§ Exercise prompt:
Use the text about the Cowles garage to answer these questions.
(a) From what did Ms. Savage fall, according to the caption that mentions lateral cracks?
(b) On what bond does the structural integrity of the building depend, according to Mr. Rudd?
(c) What was the national per-stall average for such facilities when taxpayers paid the Cowleses more than $30,000 per stall?

Everywhere I looked up I saw sights like this…
… and this…
… and this.
A “repaired” barrier on the floor from which Ms. Savage fell. Note the lateral cracks.
This is what you see when you stand at the place where Jo Ellen Savage fell.
This is what you see when you look up.
When I asked Mr. Rudd what sights like this meant, he said simply: “This is the most dangerous public facility I have ever seen. If the roof in my house was leaking, I’d fix it. Wouldn’t you fix your roof if it was leaking? The structural integrity of this building depends on the bond between the concrete and the rebar inside. These cracks and stains suggest you’ve got water on rebar. Not good.”
But does that mean the Cowles garage is still dangerous? Mr. Rudd told me that regard for public safety leads him to conclude that the building is dangerous until extensive testing completely independent of the public corruption that led to its construction proves otherwise. Taxpayers paid the Cowleses more than $30,000 per stall for their garage at a time when the national per-stall average for such facilities was $9,000.
The irony, of course, is that if the Cowles garage does kill again, Spokane County Prosecutor Steve Tucker and the state attorney general’s office have provided the Cowles family with an alibi: The building meets code. Such legal doctrine suggests that the purpose of building codes is not to protect human life but to protect building owners whose indifference to the sanctity of human life causes its loss.
Whether that’s a good enough reason for you to park in the River Park Square garage, or recommend that your friends and loved ones do, is up to you. You might want to forward these pictures and let them decide for themselves.

§ Records shown:
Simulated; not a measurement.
{"formula": "KCeUS4", "space_group": "Imma", "property": "refractive index and optical absorption", "method": {"name": "r²SCAN+rVV10 by independent particles, moved to HSE06's gap, without excitons, local fields, phonons or spin–orbit coupling", "program": "dft", "known_error": "In our test on PbTe, whose gap spin–orbit coupling nearly closes, this method falsely made it a solar cell of 28% efficiency."}, "notes": ["Spin–orbit coupling, which is left out, splits a partly filled f shell, and may change the gap and this spectrum markedly.", "The onsets share the error of HSE06's gap. We have no test on such magnets, and in our tests on four magnetic dioxides of actinides HSE06 missed the measured gap by 0.3 eV on average.", "Coordinates of k are in the reciprocal axes of the conventional cell.", "The remaining notes are on the crystal's structure and ground state.", "r²SCAN leaves the 4f electron of trivalent Ce at the Fermi level, which can make an insulator a metal. A partly filled 4f shell has several states in r²SCAN, and a calculation can end in one that is up to 0.1 eV per atom above the lowest.", "A partly filled 5f shell has several states in r²SCAN, and a calculation can end in one that is up to 0.1 eV per atom above the lowest, with another gap and another ranking of the magnetic orders.", "The ground state's moments on uranium are the spins alone, without the orbital moments that spin–orbit coupling brings. The real moments on uranium, and their order, may be quite different, or they may vanish.", "r²SCAN puts the filled 5f levels of uranium too high and the empty ones too low, so the real gap may be much wider than r²SCAN's.", "With spin–orbit coupling a gap in r²SCAN+rVV10 is usually too narrow, so it needn't be nearer the real one than the gap without.", "r²SCAN+rVV10 can choose the wrong magnetic order, or give one to a crystal that really has none."], "caution": "Some of these results are doubtful; see the notes after them.", "structure": {"cell": {"a": 8.396, "b": 8.626, "c": 11.968}, "sites": [["K", "4e", 0, 0.25, 0.6274], ["Ce", "4a", 0, 0, 0], ["U", "4c", 0.25, 0.25, 0.25], ["S", "8h", 0, 0.0448, 0.2385], ["S", "8i", 0.2208, 0.25, 0.0257]], "relaxed_in": "r²SCAN+rVV10", "starting_structure": "a calculated one from the Alexandria database"}, "values": {"refractive_index_at_long_wavelengths": 2.04, "electronic_permittivity": 4.18, "refractive_index_at_589_nm": 2.12, "refractive_index_at_589_nm_by_polarisation": {"along a": 2.19, "along b": 2.07, "along c": 2.1}, "birefringence_at_long_wavelengths": 0.087, "birefringence_at_589_nm": 0.125, "abbe_number": null, "onset_of_direct_absorption_at_1_per_μm_eV": 2.56, "onset_above_band_gap_eV": 0.14, "onset_of_direct_absorption_at_10_per_μm_eV": 3.27, "direct_absorption_at_589_nm_per_μm": 0, "efficiency_of_an_ideal_solar_cell_0.5_μm_thick_by_direct_absorption_percent": 7.8}, "ground_state": {"method": "r²SCAN+rVV10", "program": "dft", "energy_above_hull_meV_per_atom": 109, "magnetic_order": "ferrimagnetic", "kind_of_order_is_decided_in_this_method": false}, "notes_on_the_results": {"notes": ["Spin–orbit coupling takes much of r²SCAN+rVV10's gap, so this spectrum, which lacks it, may be far from the real one.", "Every transition is moved up by 2.31 eV, which makes the least direct gap 2.51 eV, as in HSE06. The band gap in HSE06 is 2.42 eV, and without phonons nothing is absorbed between the two.", "The transition across r²SCAN+rVV10's least direct gap, at the zone-boundary point k = (0, 0, 1), is forbidden or nearly so: its Kane energy 2|p|²/m is under 0.01 eV. No transition at that point up to 3.0 eV higher has a mean Kane energy of 1 eV.", "Some polarisation reaches 1 per μm at 2.53 eV, and at 2.63 eV all of them do, a spread of 0.10 eV. By axis, it is first reached at 2.56 eV along a, 2.53 eV along b and 2.63 eV along c.", "Up to 10 eV, the mean ε₂, smoothed by 0.1 eV, has 5 peaks, of which the lowest in energy and the most prominent are 1.3 at 3.3 eV, 4.9 at 5.9 eV, 4.9 at 7.0 eV and 5.8 at 8.3 eV.", "The mean index rises by 0.1075 from 656 to 486 nm, for an Abbe number of 10.4, which doesn't count, since the crystal absorbs at or near those wavelengths.", "Sunlight (AM1.5G) offers 7.2 mA/cm² above the band gap of 2.42 eV, of which a film 500 nm thick on a mirror, with no reflection at its front, absorbs 4.0 by direct transitions. With only the radiative loss of a perfect absorber with that gap, a film's efficiency would be 7.8%. That is as uncertain as the absorption near the edge.", "The shift exceeds the gap that it corrects, so the strength of the absorption near the edge is uncertain. Where that absorption is strong, the index is uncertain too, even at long wavelengths. In a magnet one shift for all transitions is crude, and those within an ion's own shell, which colour many such crystals, are missing. With uranium, spin–orbit coupling could lower the edge by anything from almost nothing to about 1.2 eV, and no value from this spectrum is corrected for that. If p, d or f levels of uranium form a band edge, spin–orbit coupling mixes them, which can brighten a weak or forbidden transition, though not one that parity forbids, and can shrink the spread between polarisations. r²SCAN+rVV10 misplaces the f levels of Ce and uranium, so the transitions from or to them are unreliable.", "The order of its spins splits polarisations that the given structure makes alike, so the spread of the onsets is unsure, and the birefringence may owe something to that order.", "The remaining notes are on the crystal's structure and ground state.", "The magnetic order is undecided, since the runs disagree on how the lowest states rank."]}, "run_times": {"this_property": ["HSE06 single point with band energies, 2 runs (14 atoms, 16 k-points, bands at 3 k-points, spin-polarised): 5.6 to 17 min each on 16 vCPUs (Intel Xeon).", "PBEsol+U single point, with its SCF unconverged (14 atoms, 9 k-points, spin-polarised): 4.5 min on 4 vCPUs (Intel Xeon).", "PBEsol+U single point, 2 runs (14 atoms, 9 k-points, spin-polarised): 27 s to 6.3 min each on 4 vCPUs (Intel Xeon).", "PBEsol+U search for the lowest filling of the orbitals (14 atoms, 9 k-points, spin-polarised, light settings): 4.6 min on 4 vCPUs (Intel Xeon).", "r²SCAN+rVV10 single point with independent-particle optics, 2 runs (14 atoms, 108 k-points, spin-polarised): 9.0 min (1 k-point for the optics, 67 empty bands) and 33 min (124 empty bands, k·p interpolation between the k-points) on 16 vCPUs (Intel Xeon).", "Together these used 18 vCPU-hours."]}}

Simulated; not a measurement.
{"material": "P2/c NiWO₄(120) on Fm-3m ZrO₂(110)", "family": "junctions of semiconductors and insulators", "design": {"substrate": "ZrO2 Fm-3m", "film": "NiWO4", "fit": 1}, "method": "One abrupt interface between two stoichiometric slabs in vacuum, at 0 K, with the film strained to the substrate. Indices are on the axes of each space group's standard setting. Each crystal was relaxed beforehand in r²SCAN+rVV10 in VASP. The learned potential PET-MAD ranked its faces and endings, and with D3 chose the arrangement, and but for magnetic metals and some other magnets set the film's thinning and inner displacements and each slab's far face, which DFT holds as they are. r²SCAN+rVV10 in our DFT code (PAW, 480 eV, dipole correction) relaxed up to 6 Å on each side of the interface, and the same atoms of each slab alone, for up to three pairs of endings. The values are those of the pair with the highest work of separation less the cost of its two cuts, which is the potential's less what the bare slabs gain in DFT. Band edges are those of the unstrained bulk crystals in HSE06, plus any spin–orbit shift from r²SCAN in VASP, lined up by the atoms' potentials in each slab's middle, and followed to the interface along any field there.", "check_against_measurements": {"summary": "The valence offsets were compared with published measurements on 103 pairs, whatever face was measured, and the conduction offsets on 40, many of them derived from measured gaps. They were 0.91 and 0.93 eV off (root mean 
["Al", 0.3584, 0.1053, 0.7804], ["O", 0.2168, 0.5189, 0.8988], ["O", 0.2937, 0.0842, 0.6076], ["O", 0.9473, 0.4942, 0.6767], ["O", 0.0603, 0.6802, 0.9688], ["O", 0.004, 0.2077, 0.6469], ["La", 0.106, 0.3724, 0.6094], ["O", 0.6377, 0.6385, 0.9789], ["La", 0.8248, 0.7488, 0.8293], ["La", 0.2174, 0.5046, 0.8198], ["O", 0.4958, 0.4059, 0.6531], ["O", 0.3243, 0.6851, 0.6471], ["O", 0.9006, 0.3293, 0.564], ["O", 0.3891, 0.3236, 0.8773], ["La", 0.2464, 0.0634, 0.5336], ["O", 0.7892, 0.5738, 0.7821], ["O", 0.4384, 0.5597, 0.9208], ["O", 0.1021, 0.1135, 0.9844], ["La", 0.6023, 0.1177, 0.516], ["O", 0.2061, 0.2174, 0.4666], ["O", 0.6866, 0.5588, 0.6749], ["O", 0.4957, 0.7129, 0.7438], ["O", 0.6814, 0.8806, 0.7975], ["N", 0.8893, 0.8626, 0.9808], ["O", 0.4325, 0.9423, 0.5427], ["La", 0.464, 0.5753, 0.6095], ["O", 0.2481, 0.1343, 0.8188], ["O", 0.5644, 0.7668, 0.4973], ["O", 0.8283, 0.5683, 0.8745], ["O", 0.8426, 0.6607, 0.611], ["O", 0.3153, 0.6904, 0.8322], ["O", 0.0697, 0.5656, 0.5738], ["Al", 0.4364, 0.8599, 0.4949], ["La", 0.6273, 0.1629, 0.7301], ["La", 0.1992, 0.1047, 0.6786], ["O", 0.3849, 0.9113, 0.8743], ["La", 0.7099, 0.8128, 0.5707], ["O", 0.3537, 0.1808, 0.7319], ["La", 0.308, 0.7425, 0.9106], ["Al", 0.9871, 0.2513, 0.8987], ["La", 0.6758, 0.2148, 0.9256], ["La", 0.9814, 0.2628, 0.5002], ["Al", 0.8899, 0.9071, 0.501]]}, "definitions": "The barrier for holes is the channel's valence edge less the insulator's, and that for electrons is the insulator's conduction edge less the channel's. By our own rule, the glass's valence edge passes over one filled level for every 20 anions, which in oxides usually puts it 0.2 to 0.7 eV under the highest, and with nitrogen can put it further. Its conduction edge passes over up to as many empty levels that are spread over fewer than ten atoms.", "run_times": ["r²SCAN and HSE06 on the channel's crystal in our DFT code (8 atoms): 120 s on 16 vCPUs (Intel Xeon).", "melt, quench and vibrations of the glass with PET-MAD, 6 runs (97 atoms): 1,445 to 1,793 s each on 4 vCPUs (AMD EPYC).", "r²SCAN relaxation of the glass in our DFT code, 6 runs (97 atoms): 278 to 640 s each on 16 vCPUs (AMD EPYC, Intel Xeon).", "levels of the glass in our DFT code, once with HSE06 and twice with dielectric-dependent PBE0, 6 runs (97 atoms): 256 to 972 s each on 16 vCPUs (AMD EPYC, Intel Xeon).", "melt and quench of the insulator on the channel with PET-MAD, 10 runs (213 atoms): 917 to 1,190 s each on 16 vCPUs (AMD EPYC, Intel Xeon).", "r²SCAN relaxation of the stack in our DFT code, 10 runs (213 atoms): 337 to 644 s each on 16 vCPUs (Intel Xeon)."]}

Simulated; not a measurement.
{"formula": "PbMoCl6", "space_group": "C2/c", "property": "altermagnetism and spin splitting", "method": {"name": "r²SCAN+U+rVV10 (U = 2.7 eV on Mo)", "program": "dft", "known_error": "Its classing of a given order agreed with a second analysis for all 137 antiferromagnets in our tests, and r²SCAN overstated the largest splitting by 40% in the one metal that we set against photoemission (Yang et al., arXiv:2405.12575)."}, "notes": ["These values belong to the calculated collinear order, which may well not be the real one, and another order would have others.", "The remaining notes are on the crystal's structure and ground state.", "r²SCAN+U+rVV10 can choose the wrong magnetic order, or give one to a crystal that really has none."], "caution": "Some of these results are doubtful; see the notes after them.", "values": {"is_altermagnet": true, "largest_spin_moment_within_a_sphere_μB": 1.43, "wave_type": "d", "mean_splitting_in_the_top_1_eV_of_filled_states_eV": 0.042, "mean_splitting_in_the_bottom_1_eV_of_empty_states_eV": 0.023, "largest_splitting_in_those_filled_states_eV": 0.415, "is_clearly_below_other_sorts_of_order": false, "best_other_order_less_best_altermagnet_meV_per_magnetic_atom": 0.5}, "structure": {"cell": {"a": 9.847, "b": 8.295, "c": 10.033, "beta": 88.84}, "sites": [["Pb", "4e", 0, 0.0242, 0.25], ["Mo", "4c", 0.25, 0.25, 0], ["Cl", "8f", 0.0351, 0.3276, 0.0877], ["Cl", "8f", 0.1719, 0.2824, 0.7787], ["Cl", "8f", 0.1767, 0.0301, 0.5016]], "relaxed_in": "r²SCAN+U+rVV10 (U = 2.7 eV on Mo)", "starting_structure": "a calculated one from the Alexandria database"}, "ground_state": {"method": "r²SCAN+U+rVV10", "program": "dft", "energy_above_hull_meV_per_atom": 1, "magnetic_order": "antiferromagnetic"}, "notes_on_the_results": {"notes": ["In the calculated order, spins are parallel out to 6.44 Å, and opposed in all of the Mo–Mo pairs at 6.51 Å and in all at 6.96 Å. The real crystal's pattern can be another.", "It is an altermagnet, of d-wave type. No translation or inversion takes one spin's atoms to the other's, but a twofold rotation does. So the two spins' bands are split, with a sign that changes across two surfaces through Γ. Of the orders that were searched, the best that isn't an altermagnet lies within 0.5 meV per Mo of it, which is too close to rank. That compares the best order of each sort on the structure and k-points of the search's rougher runs, and so leaves out what each gains by relaxing. An order that alternates from cell to cell is no altermagnet. For each of the 5 distinct ways to double the cell, the one that is most like this order was also run, with no atom moved from this order's own relaxed structure. The lowest of those, which alternates across the (001) planes, lies within 0.5 meV per Mo of it, which is too close to rank. The energy that is given for the best other order counts the lowest of the doubled cells too.", "The splittings leave out spin–orbit coupling, and are between each band and the same band of the other spin at its k-point. A mean splitting is over a mesh of 251 k-points that is skewed to keep off the planes where symmetry allows no splitting. The largest splitting found in the top 1 eV of the filled states is 0.41 eV, between −0.60 and −0.19 eV from the valence top, at the zone-boundary point k = (0.5, 0.5, 0.5). Bands are paired in order of energy, which understates a splitting where they cross. Here k is in the reciprocal axes of the conventional cell.", "The remaining notes are on the crystal's structure and ground state.", "The crystal's relaxation moved far from the starting structure.", "The gap in r²SCAN+U+rVV10 may be too narrow, but a U on Mo or W can also open a gap in a crystal that is really a metal."]}, "run_times": {"this_property": ["r²SCAN+U+rVV10 single point with band energies (16 atoms, 100 k-points, bands at 125 k-points, spin-polarised): 50 s on 16 vCPUs (Intel Xeon).", "r²SCAN+U+rVV10 single point, 6 runs (spin-polarised): from 14 s to 46 s (both of those: 32 atoms, 32 k-points) on 16 vCPUs, summing to 3.1 min.", "Together these used 64 vCPU-minutes."]}}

§ Answer to the exercise:
(a) She fell from the floor that has the “repaired” barrier.
(b) It depends on the bond between the concrete and the rebar inside.
(c) The national per-stall average was $9,000.